Is your Tween/Teen watching Porn?

child watching porn- Parenting resources by ZenParent

This is one situation no parent wants to be in! Even if someone does land in it, they only wish it were a nightmare and they would want to snap out of it as soon as possible. But the more one avoids to confront this issue, the more it stares at them blatantly in their faces and the best way to deal with this monster is to turn around and face it.

Here’s how:

1. Avoid Losing Your Calm-It is often said that anything ‘Well begun is half done’. If parents cross the first hurdle by maintaining their cool and calm on making this unpleasant discovery, they have solved half of the problem. A composed demeanor display by parents creates a non-threatening atmosphere between them and the child and this is conducive for further dialogue as well as sharing of problems.

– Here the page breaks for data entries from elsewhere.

Relaxed surfaces of RuIr4 (I4/m)

Miller indices refer to the conventional cell with roughly a = 6.1 Å, c = 3.9 Å. A slab's termination, or an adsorbate's site, needn't be the most stable one. Unless it was free, the lattice is the bulk crystal's, which may come from another functional.

A (121) slab (16 Ir and 4 Ru atoms), relaxed in RPBE:
20
Lattice="4.7434 0 0 2.3687 6.8448 0 0 0 21.1424" pbc="T T F"
Ir 3.176 0.003 7.269
Ir 0.787 1.355 7.273
Ir 3.158 2.749 7.269
Ru 5.537 4.11 7.292
Ir 3.144 5.479 7.274
Ir 4.741 5.478 9.445
Ir 2.371 1.361 9.474
Ir 4.756 2.736 9.456
Ir 2.36 4.105 9.461
Ru 2.37 6.844 9.462
Ir 1.566 0.001 11.687
Ir 3.952 1.375 11.668
Ru 1.578 2.738 11.68
Ir 3.95 4.103 11.697
Ir 6.332 5.477 11.681
Ir 0.792 1.381 13.869
Ir 3.146 2.733 13.874
Ir 5.547 4.102 13.869
Ru 3.154 5.471 13.851
Ir 5.534 6.832 13.874

A (121) slab with H added as an adsorbate (1 H, 32 Ir and 8 Ru atoms), relaxed in RPBE with the first 20 atoms held:
41
Lattice="-2.3747 6.8448 0 -9.4869 0 0 0 0 21.1424" pbc="T T F"
Ir -6.311 0.003 6.019
Ir -1.567 0.003 6.019
Ir -8.7 1.355 6.023
Ir -3.956 1.355 6.023
Ir -6.329 2.749 6.019
Ir -1.586 2.749 6.019
Ru -8.693 4.11 6.042
Ru -3.95 4.11 6.042
Ir -11.086 5.479 6.024
Ir -6.343 5.479 6.024
Ir -7.116 1.361 8.224
Ir -2.373 1.361 8.224
Ir -9.474 2.736 8.206
Ir -4.731 2.736 8.206
Ir -7.127 4.105 8.211
Ir -2.384 4.105 8.211
Ir -9.489 5.478 8.195
Ir -4.746 5.478 8.195
Ru -7.117 6.844 8.212
Ru -2.374 6.844 8.212
Ir -5.531 1.373 10.414
Ir -0.793 1.365 10.414
Ru -7.907 2.734 10.424
Ru -3.166 2.738 10.425
Ir -10.281 4.097 10.443
Ir -5.533 4.1 10.448
Ir -7.893 5.472 10.426
Ir -3.157 5.473 10.433
Ir -10.295 6.839 10.43
Ir -5.548 6.838 10.437
Ir -8.694 1.377 12.615
Ir -3.962 1.389 12.618
Ir -6.351 2.715 12.624
Ir -1.594 2.73 12.62
Ir -8.682 4.098 12.615
Ir -3.925 4.072 12.646
Ru -11.057 5.472 12.6
Ru -6.366 5.466 12.615
Ir -8.697 6.828 12.62
Ir -1.565 0.017 12.654
H -4.633 5.5 13.653

A (121) slab with H added as an adsorbate (1 H, 32 Ir and 8 Ru atoms), relaxed in RPBE with the first 20 atoms held:
41
Lattice="-2.3747 6.8448 0 -9.4869 0 0 0 0 21.1424" pbc="T T F"
Ir -6.311 0.003 6.019
Ir -1.567 0.003 6.019
Ir -8.7 1.355 6.023
Ir -3.956 1.355 6.023
Ir -6.329 2.749 6.019
Ir -1.586 2.749 6.019
Ru -8.693 4.11 6.042
Ru -3.95 4.11 6.042
Ir -11.086 5.479 6.024
Ir -6.343 5.479 6.024
Ir -7.116 1.361 8.224
Ir -2.373 1.361 8.224
Ir -9.474 2.736 8.206
Ir -4.731 2.736 8.206
Ir -7.127 4.105 8.211
Ir -2.384 4.105 8.211
Ir -9.489 5.478 8.195
Ir -4.746 5.478 8.195
Ru -7.117 6.844 8.212
Ru -2.374 6.844 8.212
Ir -5.537 1.366 10.42
Ir -0.783 1.371 10.418
Ru -7.906 2.738 10.434
Ru -3.17 2.73 10.431
Ir -10.275 4.103 10.444
Ir -7.897 5.478 10.433
Ir -3.148 5.474 10.434
Ir -10.289 6.838 10.436
Ir -5.555 6.841 10.431
Ir -5.543 4.095 10.455
Ir -8.701 1.382 12.614
Ir -3.941 1.386 12.615
Ir -6.337 2.734 12.624
Ir -1.597 2.729 12.621
Ir -8.686 4.085 12.612
Ir -3.939 4.102 12.618
Ru -11.085 5.46 12.598
Ru -6.319 5.463 12.6
Ir -3.954 6.831 12.622
Ir -8.7 6.832 12.699
H -8.656 6.733 14.295

A (121) slab with H added as an adsorbate (1 H, 32 Ir and 8 Ru atoms), relaxed in RPBE with the first 20 atoms held:
41
Lattice="-2.3747 6.8448 0 -9.4869 0 0 0 0 21.1424" pbc="T T F"
Ir -6.311 0.003 6.019
Ir -1.567 0.003 6.019
Ir -8.7 1.355 6.023
Ir -3.956 1.355 6.023
Ir -6.329 2.749 6.019
Ir -1.586 2.749 6.019
Ru -8.693 4.11 6.042
Ru -3.95 4.11 6.042
Ir -11.086 5.479 6.024
Ir -6.343 5.479 6.024
Ir -7.116 1.361 8.224
Ir -2.373 1.361 8.224
Ir -9.474 2.736 8.206
Ir -4.731 2.736 8.206
Ir -7.127 4.105 8.211
Ir -2.384 4.105 8.211
Ir -9.489 5.478 8.195
Ir -4.746 5.478 8.195
Ru -7.117 6.844 8.212
Ru -2.374 6.844 8.212
Ir -5.529 1.369 10.415
Ir -0.792 1.37 10.413
Ru -7.907 2.734 10.423
Ru -3.162 2.732 10.427
Ir -10.279 4.096 10.442
Ir -5.533 4.101 10.442
Ir -7.895 5.474 10.427
Ir -3.157 5.474 10.429
Ir -10.292 6.84 10.428
Ir -5.549 6.84 10.433
Ir -8.695 1.382 12.614
Ir -6.338 2.725 12.62
Ir -1.581 2.749 12.617
Ir -8.679 4.1 12.616
Ir -3.934 4.086 12.612
Ru -6.353 5.44 12.62
Ru -11.077 5.473 12.597
Ir -8.712 6.823 12.617
Ir -3.973 1.398 12.656
Ir -3.916 6.83 12.657
H -3.095 0.074 13.636

A (121) slab (24 Ir and 6 Ru atoms), relaxed in r2SCAN:
30
Lattice="4.6921 0 0 2.3444 6.7715 0 0 0 25.4957" pbc="T T F"
Ir 3.14 0.003 7.268
Ir 0.778 1.342 7.276
Ir 3.123 2.719 7.27
Ru 5.475 4.063 7.291
Ir 3.115 5.421 7.276
Ru 4.691 0.001 9.422
Ir 2.343 1.347 9.449
Ir 4.7 2.709 9.427
Ir 2.334 4.062 9.426
Ir 4.69 5.425 9.415
Ir 1.552 0.001 11.643
Ir 3.908 1.359 11.633
Ru 1.563 2.707 11.635
Ir 3.91 4.056 11.645
Ir 6.263 5.412 11.633
Ir 0.792 1.351 13.853
Ir 3.118 2.711 13.863
Ir 5.471 4.068 13.851
Ru 3.126 5.417 13.86
Ir 5.473 6.764 13.863
Ir 0.001 0.005 16.047
Ru 2.346 1.351 16.074
Ir 4.691 2.699 16.081
Ir 2.355 4.061 16.07
Ir 4.68 5.415 16.069
Ir 1.566 0.01 18.219
Ir 3.896 1.349 18.227
Ir 1.574 2.703 18.22
Ru 3.906 4.06 18.205
Ir 6.258 5.404 18.225

A (310) slab (24 Ir and 6 Ru atoms), relaxed in r2SCAN:
30
Lattice="3.8297 0 0 1.9149 9.5783 0 0 0 24.0194" pbc="T T F"
Ir 3.83 0.01 7.31
Ir 1.915 1.917 7.311
Ir 3.83 3.83 7.308
Ir 1.915 5.734 7.314
Ru 3.83 7.668 7.296
Ir 3.83 1.925 9.136
Ru 1.915 3.827 9.109
Ir 3.83 5.751 9.102
Ir 1.915 7.677 9.095
Ir 3.83 9.556 9.13
Ir 1.915 1.911 11.045
Ir 3.83 3.845 11.049
Ru 0 0.001 11.057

2. Have a Frank Adult Conversation- Instead of bombarding the teenager with ‘why’ and ‘how dare you’, how about an open discussion about accepting this common age related curiosity and then talking in terms of its un appropriateness & unsafety. This puts the child at ease, evaporates the guilt factor and next time your teenager has a doubt he/she will ask you instead of turning to wrong and misleading sources.

3. Regulate instead of a Blanket Ban- The first instinct for most parents is to ban computers & internet at home. But does that help? Kids today have access to many alternative sources and no matter how hard parents try their child will find a way .So instead of total rigidity it is advisable to monitor on a regular basis what the child is watching or doing hence teaching him/her freedom with responsibility.

4. Treat Sexuality as a Way of Life– It is very natural for parents to squirm in their seats while viewing gender related commercials or when faced with any sex connected questions popped by kids. That is the way we all have been conditioned but hushing the query means adding more fire to the fuel of curiosity. The message that is required to be put across here is that sexuality is normal and there is nothing wrong with it. This is the healthy attitude that will eventually pass on to the child.

5. Do not hesitate to take Your Teenager to a Sex Counsellor –If only there were quick fixes, most of our problems would have vanished. The reality of this situation is that it usually does not get solved the first time. There are lapses and if parents feel that it is a recurring problem, then a third person with a different approach and perspective may be able to help. The person here could be a sex counsellor who with his/her vast experience and knowledge may be able to assist the child deal with the issue more effectively than parents.

Difficult as it may seem but a proper, calculated and thought over response to this problem is a better bet any day than an impulsive reaction. Parenting is a dynamic process and what worked years ago may just not work in today’s times. So parents, let’s adopt the Zen attitude and get rid of the box.